Taking inspiration from the natural world, where some animals utilise tails for balance, this paper presents a Supernumerary Robotic Limb (SRL), in this case a wearable robotic tail, to support human balance. We showcase the modelling, design, manufacturing, and testing of the tail. It is mounted to a wearable harness, allowing for fast setup and easy don and doffing, i.e. attachment and removal. The tail's rotation is determined by the distance of a carried load from the user's body, with actuating motors serving the dual purpose of controlling the tail and acting as the counterbalance. This characteristic gives a higher counterweight to overall weight ratio when compared to related devices. Testing has demonstrated an accuracy of 89 % in position control and a rapid 57 ms response time.

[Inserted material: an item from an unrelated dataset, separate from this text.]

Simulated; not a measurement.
{"formula": "Pb4ZrSb3O13", "space_group": "R3m", "property": "orbital make-up of the electronic states", "method": {"name": "r²SCAN, with Löwdin's projections of the states", "program": "our DFT code", "known_error": "In our tests on 61 crystals, our DFT code and VASP agreed within 0.05 eV on a centre and 1 point on a share nine times in ten, but another choice of orbitals often changes a share by 10 to 60% of itself, and typically moves a centre by 0.1 eV, or by 0.3 for an early metal's d and 0.7 for a metal's p."}, "notes": ["Our DFT code projects the states on free atoms' orbitals, made orthogonal by Löwdin's method, and our own script averages over energy, so counts and shares are approximate.", "A shell's centre is the mean energy of the middle 80% of its filled states, over all its element's atoms, and its marks are the means around their 10% and 90% points. Its count includes its share of the bonds, so a formally empty shell has one too.", "What a shell has below the lowest energy that is counted, as in the 2s bands of N, O and F, is left out, so its count can be short.", "Energies are from the Fermi level, and states are counted down to −12 eV, or −17 for Pb 6s and Sb 5s. A shell may have gaps between its marks, so its centre is a mean and needn't be a level. Weight in a distant band can pull a mark far out, and the centre too.", "Densities of states are of both spins, and are converged to about 5%, except beside narrow peaks and in dips. Those at the Fermi level are averaged over about 0.1 eV, so beside a steep edge they take in its tail.", "The rest of the states lies in shells that aren't named, such as most elements' outer s, or in no orbital, as between the atoms. Most metals' empty p shells aren't projected on, so their neighbours' counts and shares take in part of that weight.", "These states are calculated without spin–orbit coupling, which would split Pb 6p and Sb 5p."], "values": {"filled_shells": {"Pb 6s": {"electrons_per_atom": 1.8, "centre_eV": -8.47, "lower_mark_eV": -10.5, "upper_mark_eV": -3.6}, "Pb 6p": {"electrons_per_atom": 1.0, "centre_eV": -5.71, "lower_mark_eV": -8.3, "upper_mark_eV": -2.0}, "Zr 4d": {"electrons_per_atom": 1.7, "centre_eV": -6.44, "lower_mark_eV": -8.8, "upper_mark_eV": -4.1}, "Sb 5s": {"electrons_per_atom": 0.7, "centre_eV": -11.27, "lower_mark_eV": -12.5, "upper_mark_eV": -5.6}, "Sb 5p": {"electrons_per_atom": 1.1, "centre_eV": -8.05, "lower_mark_eV": -9.6, "upper_mark_eV": -6.1}, "O 2p": {"electrons_per_atom": 4.9, "centre_eV": -5.65, "lower_mark_eV": -8.7, "upper_mark_eV": -4.0}}, "states_at_the_fermi_level_per_eV_per_atom": 0.13, "mean_states_per_eV_per_atom_in_ranges_from_the_fermi_level": {"−1.5 to 0 eV": 0.032, "−0.3 to 0 eV": 0.092, "0 to 0.3 eV": 0.2, "0 to 1.5 eV": 0.2}, "shares_at_the_fermi_level_percent": {"Pb 6p": 32, "O 2p": 22, "Sb 5s": 19, "Zr 4d": 7, "Pb 6s": 5, "Sb 5p": 2, "the rest": 13}, "states_at_the_fermi_level_per_eV_per_atom_of_its_element": {"Pb 6s": 0.035, "Pb 6p": 0.23, "Zr 4d": 0.19, "Sb 5s": 0.18, "Sb 5p": 0.016, "O 2p": 0.049}}, "structure": {"cell": {"a": 7.532, "c": 18.566}, "sites": [["Pb", "3a", 0, 0, 0], ["Pb", "9b", 0.1657, 0.8343, 0.8354], ["Zr", "3a", 0, 0, 0.5017], ["Sb", "9b", 0.1665, 0.8335, 0.3353], ["O", "3a", 0, 0, 0.1256], ["O", "9b", 0.1302, 0.8698, 0.6896], ["O", "9b", 0.1333, 0.8667, 0.4393], ["O", "9b", 0.1987, 0.8013, 0.2309], ["O", "9b", 0.2042, 0.7958, 0.9818]], "relaxed_in": "r²SCAN", "starting_structure": "a guess, made by putting other elements into another crystal's structure, and relaxing or resizing it with learned potentials"}, "ground_state": {"method": "r²SCAN", "program": "our DFT code", "energy_above_hull_meV_per_atom": 17, "magnetic_order": "none"}, "notes_on_the_results": {"notes": ["Within 1.5 eV of the Fermi level the density of states, per eV and atom and averaged over about 0.1 eV, is highest (0.42) at +1.35 eV. Unaveraged, it is under 0.002, as in a gap or a very light band, from about −3.39 to −1.24 eV.", "The remaining notes are on the crystal's structure and ground state.", "The ground state's Fermi level lies about 1.3 eV above a gap of about 2.1 eV, with 1 electron between them for every 21 atoms."]}, "run_times": {"this_property": ["Our DFT code, r²SCAN single point with density of states (21 atoms, 6×6×6 k-mesh, 11×11×11 k-mesh for the density of states): 99 s on 16 vCPUs (Intel Xeon)."]}}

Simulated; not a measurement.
{"formula": "CdH2SCl2", "space_group": "Cmc2_1", "property": "relaxed structure and formation energy", "method": {"name": "r²SCAN+rVV10", "program": "dft", "known_error": "On molecular and organic crystals with hydrogen in our tests, none with a Hubbard U, it put 14 formation energies 0.1 eV per atom below their measured enthalpies, and made volumes 5% too small, on average. Its competing phases and elements may have used any of our builds. Put on one zero, their energies agreed within 0.13 meV per atom in nine of ten, but about one magnetic run in fifty ended in another state."}, "notes": ["The hull is built from a list of measured and predicted phases of these elements, in the same method. Most of those were relaxed by a learned potential and then loosely by DFT, which in a few left the potential's cell as it was.", "The formation energy leaves out zero-point energy, which matters with so much hydrogen.", "The formation energy is relative to hcp Cd, H₂ molecules, orthorhombic S₈ and Cl₂ molecules.", "Our list of phases has no other structure of this formula, so none was compared.", "The gap in r²SCAN+rVV10 is typically 20 to 30% too narrow, by our tests."], "values": {"formation_energy_eV_per_atom": -0.764, "energy_above_hull_meV_per_atom": 38, "cohesive_energy_eV_per_atom": 2.71, "band_gap_eV": 3.93, "gap_is_direct": false, "least_direct_gap_eV": 4.02, "density_g_per_cm3": 3.18, "volume_Å3_per_atom": 18.94, "magnetic_order": "none", "dimensions_of_bonding": 1, "is_polar": true, "nearest_neighbours_Å": {"H–S": 1.36, "H–Cl": 2.49, "Cd–Cl": 2.57}, "neighbours": {"Cd": "4 Cl (2 at 2.57 and 2 at 2.64 Å) and 1 S at 2.61 Å [CdCl₄S square pyramid]", "H": "1 S at 1.36 Å, facing 1 Cl at 2.49 Å (S–H···Cl 150°)", "S": "2 H at 1.36 Å (93° apart) and 1 Cd at 2.61 Å", "Cl": "1 H at 2.49 Å (bonded to another atom) and 2 Cd at 2.57 and 2.64 Å (Cd–Cl–Cd 86°)"}, "shortest_distances_of_other_pairs_Å": {"Cd–Cd": 3.55}, "lowest_mixture_of_other_formulas": [{"formula": "CdCl2", "space_group": "R-3m", "share_of_atoms": 0.5, "formation_energy_eV_per_atom": -1.429, "structure_is_from": "the Materials Project"}, {"formula": "H2S", "space_group": "Pbcm", "share_of_atoms": 0.5, "formation_energy_eV_per_atom": -0.175, "structure_is_from": "the Materials Project"}], "energy_above_that_mixture_meV_per_atom": 38}, "structure": {"cell": {"a": 10.149, "b": 7.055, "c": 6.347}, "sites": [["Cd", "4a", 0, 0.1132, 0], ["H", "8b", 0.097, 0.3174, 0.3965], ["S", "4a", 0, 0.389, 0.273], ["Cl", "8b", 0.167, 0.1139, 0.6962]], "relaxed_in": "r²SCAN+rVV10", "before_relaxation": {"source": "a calculated one from the Alexandria database", "space_group": "Cmc2_1", "cell": {"a": 10.641, "b": 8.34, "c": 6.456}, "sites": [["Cd", "4a", 0, 0.0882, 0], ["H", "8b", 0.0924, 0.29, 0.3714], ["S", "4a", 0, 0.3449, 0.2445], ["Cl", "8b", 0.1609, 0.0999, 0.6992]]}}, "notes_on_the_results": {"notes": ["DFT reaches this structure both by itself and after a learned potential has taken the relaxation's first steps. No distortion of lower symmetry was looked for, except any that an order of spins or orbitals brings, so the crystal may be unstable against one.", "Through its 1 S and 4 Cl, Cd shares edges with 2 Cd.", "The strongest bonds, judged by their lengths, form chains, and the shortest contact between those is H–Cl at 2.76 Å. Between atoms other than H it is S–Cl at 3.42 Å.", "No moments survive from a start with parallel spins.", "The band gap is indirect, from a point near k = (0, 0.53, 0) to Γ. The least direct gap lies at Γ. Here k is in the reciprocal axes of the conventional cell."]}, "run_times": {"relaxation_and_ground_state": ["The learned potential PET-MAD, first guess at the structure, which DFT may not use (12 atoms): 15 s on 4 vCPUs (AMD EPYC).", "r²SCAN+rVV10 single point, 2 runs (12 atoms, 36 k-points, spin-polarised): 17 to 23 s each on 4 vCPUs (Intel Xeon).", "r²SCAN+rVV10 relaxation, 4 runs (12 atoms): from 16 s (48 k-points, 2 steps) to 31 s (36 k-points, 5 steps) on 4 vCPUs (Intel Xeon), summing to 93 s.", "r²SCAN+rVV10 relaxation (12 atoms, 180 k-points, 2 steps): 14 s on 16 vCPUs (Intel Xeon).", "r²SCAN+rVV10 single point with band energies (12 atoms, 48 k-points, bands at 71 k-points): 19 s on 16 vCPUs (Intel Xeon).", "r²SCAN+rVV10 single point with band energies (12 atoms, 48 k-points, bands at 11 k-points): 13 s on 4 vCPUs (Intel Xeon).", "Together these used 20 vCPU-minutes."]}}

In trials with a healthy human participant, the system assists with balance, resulting in a 59 % smaller displacement of Centre of Pressure (CoP) when lifting a weight, contributing to better balance and safer posture. Wearable robotic systems such as this tail have the potential to be used in industries where manual labour often involves lifting heavy objects or adopting awkward postures.

If the robot tail concept has remained niche, the Queen Mary group shows the idea yet has… legs.